UPR Products heard about Pryor’s crash and his mad thrash to get back on track and helped the team with a set of A-arms to replace those that were bent in the melee. Chuck’s Automotive in Shepardsville, Kentucky slapped the born-again Mustang on the machine and gave it a full alignment before it was loaded into the trailer and sent off to Greater Evansville Dragway in Chandler, Indiana for an OSCA event, just thirteen short days after ending up on his roof at Thornhill.
Pryor unloaded the beaten and battered rebuilt Louisville Slugger for the OSCA event and his first pass was straight down broadway in a quick fashion. As the night carried on, the team continued to get faster and faster until he landed in the winner’s circle in the 26-inch class over Sammy The Bull, driven and owned by Dave Buckley.
The team then rolled into US 60 Raceway in Hardinsburg, Kentucky for the Bilbrey Automotive Turkey Bash and came out swinging once again, double entering in both the 10.5-inch and 8.5-inch tire classes, as he has been known to do. Pryor wheeled his turbocharged 400 cubic inch mill to the final round in both categories with major conversions between the two classes, all while keeping composure behind the wheel. Pryor was defeated by Boost12 in 10.5 but grabbed another 8.5-inch tire victory, going back-to-back in less than a month and from black-and-blue to all smiles once again.

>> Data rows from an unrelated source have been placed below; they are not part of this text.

Surrogate-model predictions

When rutile-type IrO2 (101) on a face-centered cubic Pd (110) substrate is calculated with estimated r2SCAN+rVV10, the interfacial work of separation is 2.32 J m⁻².

When R-3m YOF(0001) on P2/c LuTaO4(010) is calculated with estimated r2SCAN+rVV10, the interfacial work of separation is 1.15 J m⁻².

When NaCl-type TbAs (100) on a hexagonal KSnAs (10-10) substrate is calculated with estimated r2SCAN+rVV10 (remark: this method failed a lab check: work of separation), the interfacial work of separation is 0.75 J m⁻².

We ran estimated r2SCAN+rVV10 on hexagonal Ru (10-11) on an orthorhombic SrSn (010) substrate and found that its interfacial work of separation is 2.04 J m⁻².

We ran estimated r2SCAN+rVV10 on cubic GeTe (100) on a cubic CsPbBr3 (100) substrate and found that its interfacial work of separation is 0.41 J m⁻².

When orthorhombic Ta3S2 (010) on a tetragonal Pd4Se (110) substrate is calculated with estimated r2SCAN+rVV10, the interfacial work of separation is 1.81 J m⁻².

When hexagonal MgTe (10-10) on a foordite SnNb2O6 (100) substrate is calculated with estimated r2SCAN+rVV10, the interfacial work of separation is 0.25 J m⁻².

When tetragonal PtS (110) on a trigonal CaI2 (0001) substrate is calculated with estimated r2SCAN+rVV10, the interfacial work of separation is 0.27 J m⁻².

Estimates for ideal, clean interfaces

Calculations on Pm-3m HfRu(110) on Fmmm Rb2P3(001) with ML-predicted r²SCAN+rVV10 (remark: this method failed a lab check: work of separation) yield an ideal work of separation (W$_{sep}$) of 0.52 J/m2.
Calculations on orthorhombic Sr$_2$Si(100) deposited on monoclinic TiS$_3$(001) with ML-predicted r²SCAN+rVV10 yield an ideal work of separation (W$_{sep}$) of 1.06 J/m2.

Pryor explained that he had a ton of people to thank for the turnaround, including Bilbrey Automotive, CFM, Smith’s Excavating Service, Competition Automotive Machine and more for the continued support of his program, along with their assistance in the rebuild. Looking forward to 2017, John mentioned a possible upgrade in horsepower to be even more competitive in the no-time shootout game. John’s team caught a lot of attention by making such an impressive recovery from a wild accident to get right back to the winner’s circle — twice no less — proving the point that drag racing is a game of speed and skill, not just slick looks and shiny paint jobs.